Activity
From the records below, pull each line that has "began".

------ Given information ------

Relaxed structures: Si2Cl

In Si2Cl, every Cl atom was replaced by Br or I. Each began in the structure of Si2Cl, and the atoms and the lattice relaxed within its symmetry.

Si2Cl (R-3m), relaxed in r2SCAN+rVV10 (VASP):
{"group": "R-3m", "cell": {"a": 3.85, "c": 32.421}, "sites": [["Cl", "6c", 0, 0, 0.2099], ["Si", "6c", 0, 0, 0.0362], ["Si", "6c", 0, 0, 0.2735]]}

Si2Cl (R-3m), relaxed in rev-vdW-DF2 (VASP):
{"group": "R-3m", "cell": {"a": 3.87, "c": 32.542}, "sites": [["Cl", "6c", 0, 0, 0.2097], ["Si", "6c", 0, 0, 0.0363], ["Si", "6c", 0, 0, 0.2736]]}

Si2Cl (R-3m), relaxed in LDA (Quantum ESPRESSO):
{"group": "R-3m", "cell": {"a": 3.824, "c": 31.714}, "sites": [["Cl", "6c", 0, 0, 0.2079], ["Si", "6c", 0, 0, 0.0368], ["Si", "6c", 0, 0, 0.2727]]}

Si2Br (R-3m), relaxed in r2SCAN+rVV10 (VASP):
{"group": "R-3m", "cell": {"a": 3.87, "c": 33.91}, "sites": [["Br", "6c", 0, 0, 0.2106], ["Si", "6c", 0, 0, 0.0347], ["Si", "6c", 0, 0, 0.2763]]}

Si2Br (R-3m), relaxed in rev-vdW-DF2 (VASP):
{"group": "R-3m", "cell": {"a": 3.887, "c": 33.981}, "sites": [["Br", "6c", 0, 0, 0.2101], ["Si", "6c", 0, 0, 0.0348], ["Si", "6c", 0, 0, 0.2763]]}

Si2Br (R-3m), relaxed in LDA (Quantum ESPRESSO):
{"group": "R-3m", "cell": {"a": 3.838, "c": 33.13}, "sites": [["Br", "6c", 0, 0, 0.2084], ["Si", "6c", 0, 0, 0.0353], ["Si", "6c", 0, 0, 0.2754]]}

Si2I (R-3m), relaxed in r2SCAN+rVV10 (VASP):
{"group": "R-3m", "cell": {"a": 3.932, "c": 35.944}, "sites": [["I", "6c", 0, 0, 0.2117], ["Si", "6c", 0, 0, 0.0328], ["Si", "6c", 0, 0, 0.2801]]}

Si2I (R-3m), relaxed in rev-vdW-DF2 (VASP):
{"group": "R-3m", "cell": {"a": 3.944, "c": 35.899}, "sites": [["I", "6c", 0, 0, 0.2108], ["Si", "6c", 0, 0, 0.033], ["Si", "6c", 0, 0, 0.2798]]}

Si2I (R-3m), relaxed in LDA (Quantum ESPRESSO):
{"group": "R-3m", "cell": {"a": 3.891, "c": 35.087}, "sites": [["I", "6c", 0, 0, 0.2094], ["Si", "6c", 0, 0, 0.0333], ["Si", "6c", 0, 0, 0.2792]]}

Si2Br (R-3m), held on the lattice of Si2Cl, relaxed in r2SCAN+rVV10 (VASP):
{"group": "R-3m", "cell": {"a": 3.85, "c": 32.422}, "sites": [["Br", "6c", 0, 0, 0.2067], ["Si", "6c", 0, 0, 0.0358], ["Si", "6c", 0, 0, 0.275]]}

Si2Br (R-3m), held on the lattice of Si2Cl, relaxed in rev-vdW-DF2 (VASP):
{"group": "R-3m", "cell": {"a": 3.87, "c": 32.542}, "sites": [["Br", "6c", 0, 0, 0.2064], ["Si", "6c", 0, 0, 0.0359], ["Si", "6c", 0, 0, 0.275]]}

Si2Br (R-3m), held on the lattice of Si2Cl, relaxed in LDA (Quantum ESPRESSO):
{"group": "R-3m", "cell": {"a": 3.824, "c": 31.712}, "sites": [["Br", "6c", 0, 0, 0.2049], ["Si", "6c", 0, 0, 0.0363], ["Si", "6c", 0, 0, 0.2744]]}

------
------ Given information ------

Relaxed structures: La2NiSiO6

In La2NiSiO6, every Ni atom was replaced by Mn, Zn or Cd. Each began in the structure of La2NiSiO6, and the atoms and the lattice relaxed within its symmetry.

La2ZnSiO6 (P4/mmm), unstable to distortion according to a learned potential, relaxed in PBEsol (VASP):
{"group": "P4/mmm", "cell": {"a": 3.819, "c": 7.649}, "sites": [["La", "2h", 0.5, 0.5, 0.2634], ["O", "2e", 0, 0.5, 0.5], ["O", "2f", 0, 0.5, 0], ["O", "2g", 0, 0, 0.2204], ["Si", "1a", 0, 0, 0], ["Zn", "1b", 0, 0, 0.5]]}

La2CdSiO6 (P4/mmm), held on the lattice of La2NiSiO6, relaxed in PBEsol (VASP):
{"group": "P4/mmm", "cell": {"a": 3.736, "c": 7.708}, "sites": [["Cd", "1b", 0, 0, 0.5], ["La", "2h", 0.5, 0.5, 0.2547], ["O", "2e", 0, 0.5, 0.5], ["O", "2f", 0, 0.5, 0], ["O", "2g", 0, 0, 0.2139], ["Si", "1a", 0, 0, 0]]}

------
------ Given information ------

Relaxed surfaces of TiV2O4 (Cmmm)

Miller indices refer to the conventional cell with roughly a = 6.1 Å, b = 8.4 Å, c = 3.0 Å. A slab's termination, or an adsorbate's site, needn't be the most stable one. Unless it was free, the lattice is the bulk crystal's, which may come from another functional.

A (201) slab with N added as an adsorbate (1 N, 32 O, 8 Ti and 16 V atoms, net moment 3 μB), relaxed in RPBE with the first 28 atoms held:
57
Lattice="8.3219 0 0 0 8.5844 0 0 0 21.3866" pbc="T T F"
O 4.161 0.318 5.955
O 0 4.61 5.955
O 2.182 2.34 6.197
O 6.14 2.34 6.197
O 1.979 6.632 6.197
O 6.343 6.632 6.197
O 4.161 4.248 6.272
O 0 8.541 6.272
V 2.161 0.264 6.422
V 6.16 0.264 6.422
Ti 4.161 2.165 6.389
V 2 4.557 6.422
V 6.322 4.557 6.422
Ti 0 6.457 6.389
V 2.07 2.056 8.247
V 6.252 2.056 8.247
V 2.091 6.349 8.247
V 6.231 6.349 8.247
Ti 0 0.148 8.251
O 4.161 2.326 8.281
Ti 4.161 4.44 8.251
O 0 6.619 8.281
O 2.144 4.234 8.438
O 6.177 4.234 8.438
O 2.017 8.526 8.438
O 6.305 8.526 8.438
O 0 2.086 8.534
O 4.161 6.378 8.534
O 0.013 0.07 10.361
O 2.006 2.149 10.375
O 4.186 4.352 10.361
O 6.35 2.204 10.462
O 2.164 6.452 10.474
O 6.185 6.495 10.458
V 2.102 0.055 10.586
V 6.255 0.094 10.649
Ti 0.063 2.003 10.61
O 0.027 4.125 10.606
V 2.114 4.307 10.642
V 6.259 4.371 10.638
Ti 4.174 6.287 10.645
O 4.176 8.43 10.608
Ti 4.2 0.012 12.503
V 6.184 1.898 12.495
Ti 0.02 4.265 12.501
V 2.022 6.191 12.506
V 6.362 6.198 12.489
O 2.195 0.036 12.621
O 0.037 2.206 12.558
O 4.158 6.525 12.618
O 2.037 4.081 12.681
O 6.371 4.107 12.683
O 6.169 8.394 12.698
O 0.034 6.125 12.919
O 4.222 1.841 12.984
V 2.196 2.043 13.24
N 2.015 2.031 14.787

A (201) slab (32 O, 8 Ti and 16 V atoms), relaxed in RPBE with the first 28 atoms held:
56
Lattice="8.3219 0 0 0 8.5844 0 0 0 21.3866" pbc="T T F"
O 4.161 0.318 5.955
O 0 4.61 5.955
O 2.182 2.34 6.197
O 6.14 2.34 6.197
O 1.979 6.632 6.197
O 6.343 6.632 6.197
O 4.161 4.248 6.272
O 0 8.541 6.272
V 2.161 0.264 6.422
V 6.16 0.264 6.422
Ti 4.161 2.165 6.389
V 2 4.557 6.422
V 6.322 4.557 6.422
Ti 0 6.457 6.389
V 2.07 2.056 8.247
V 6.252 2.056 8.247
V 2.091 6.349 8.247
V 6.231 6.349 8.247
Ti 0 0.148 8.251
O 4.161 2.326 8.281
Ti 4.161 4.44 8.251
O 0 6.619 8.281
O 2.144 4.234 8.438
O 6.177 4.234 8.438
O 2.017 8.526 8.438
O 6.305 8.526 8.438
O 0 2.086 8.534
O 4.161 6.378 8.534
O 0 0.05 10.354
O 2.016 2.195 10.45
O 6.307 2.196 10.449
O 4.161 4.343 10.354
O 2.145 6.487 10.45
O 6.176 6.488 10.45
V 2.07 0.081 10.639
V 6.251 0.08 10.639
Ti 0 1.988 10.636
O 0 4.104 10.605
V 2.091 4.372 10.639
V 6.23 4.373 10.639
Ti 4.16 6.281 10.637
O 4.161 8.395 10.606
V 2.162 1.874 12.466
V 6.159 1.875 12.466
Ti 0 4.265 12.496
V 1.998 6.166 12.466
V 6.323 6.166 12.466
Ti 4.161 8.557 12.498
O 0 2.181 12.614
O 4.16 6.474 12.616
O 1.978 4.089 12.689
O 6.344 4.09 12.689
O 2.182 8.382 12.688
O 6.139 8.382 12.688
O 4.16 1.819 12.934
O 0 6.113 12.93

------

Exercise output
In Si2Cl, every Cl atom was replaced by Br or I. Each began in the structure of Si2Cl, and the atoms and the lattice relaxed within its symmetry.
In La2NiSiO6, every Ni atom was replaced by Mn, Zn or Cd. Each began in the structure of La2NiSiO6, and the atoms and the lattice relaxed within its symmetry.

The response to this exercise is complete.